Results demonstrate that all droplet size classes, which range from diameters of 3.2 to 60.4 μ;m, exhibit unsteady behavior. Stokes number calculations show that the largest droplets are incapable of following the turbulent flow field motions. Gas-phase turbulence can therefore be eliminated as a cause of unsteadiness for those drops. Chi-square calculations demonstrate that the probability for obtaining such results from random fluctuations is less than 0.001. Hence, it is concluded that effervescent atomization is an inherently unsteady process.
Results also indicate that spray unsteadiness is influenced by the air-to-liquid ratio by mass (ALR) and the liquid mass flow rate, depending on the properties of the liquid used in the spray, and that fluid viscosity and surface tension can affect the level of spray unsteadiness only when the spray is operating in the bubbly or intermittent slug regime.
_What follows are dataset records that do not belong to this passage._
First-principles data

Compound & Space group & Method & Result \\
\hline
calcium copper oxide (Ca₃Cu₈O₁₁) & Ama2, orthorhombic & r2SCAN+U+rVV10 & compression modulus 136 GPa \\
AuRuF7 & P212121 & r2SCAN+rVV10 & largest atomic magnetic moment 1.53 μB; μ_0M_s 0.00 T; energy of the lowest non-ferromagnetic order relative to the ferromagnetic state -20 meV per magnetic atom \\
zinc hafnium oxide (Zn₃HfO₅) & Pbcm, orthorhombic & r2SCAN & volume 12.1 Å3/atom \\
SrBPO5 & P31 & HSE06 & net magnetization 0.00 Bohr magnetons per atom \\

Al₂Ti [Cmmm, No. 65], under uniaxial strain of +1% in the [010] direction / PBE / a: 3.923 Å / length of lattice vector b: 12.27 Å / cell length c: 3.997 Å / density: 3.515 g/cm^3 / mean nearest-neighbour distance: 2.739 Å / distance from aluminum to the closest atom in its first coordination shell: 2.724 Å; vs lab value: Al2Ti (Cmmm): a = 3.959, b = 12.094 Å (diffraction, on the paper's own axes); unstrained Al2Ti (I41/amd): density = 3.512 g/cm³ (X-ray density)
NbBiCa₄S₈ [C2/m, No. 12] / PET-MAD-S 1.6 (machine-learned potential) / average volume per atom: 25.3 Å^3/atom
PbRuSr₂O₆ [I4/m, No. 87] / LAK / magnetic moment: 0.25 μB per atom
InPd₂Sr₂ [C2/c, No. 15] / r2SCAN / distance from strontium to the closest atom in its first coordination shell: 3.216 Å / longest Sr bond length in the first coordination shell: 3.885 Å
Ti₂HfPb₃O₉ [Cmmm, No. 65] / AM05 (remark: doubtful) / hole conductivity effective mass (directional harmonic mean): 0.478 m₀
MnNa₂Cl₄ [Pbam, No. 55], under uniaxial strain of -3% in the [001] direction / SevenNet-l3i5 (machine-learned potential) / strain energy Es: 2.510 meV/atom / applied uniaxial stress (σ > 0 for tension): -1.185 GPa
Ni₆Pt₃Fe₂Mn [Pmm2, No. 25], shear strain of +1.5% between the [001] and [100] directions / PBEsol / calculated bandgap: 0.00 eV
GeSi4C5 [R3m] / PBEsol / DOS near EF (about ±0.2 eV): 0.186 states/eV per atom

Computed values

formula; symmetry; functional; heat of formation [eV/atom]
CrNiAgF6; C2/c; PBE+U; -2.36
RuCoCu4Al6; P2/m; DFT (LDA); -0.22
V2Ta2Sr5O15; P-3m1; PBE+U; -3.13
Na4SiCO6; C2; WC; -1.95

For such conditions, the spray is more unsteady when a lower-viscosity or higher-surface-tension fluid is utilized. When using a liquid that has a low viscosity (0.03 kg/m-s) and high surface tension (0.065 kg/s2), a decrease in ALR or liquid mass flow rate causes the spray to be more unsteady. The use of a high-viscosity (0.124 kg/m-s) liquid lessens the effect of operating conditions on spray unsteadiness. Finally, it was found that the spray is more unsteady at its edge, as well as at greater downstream distances.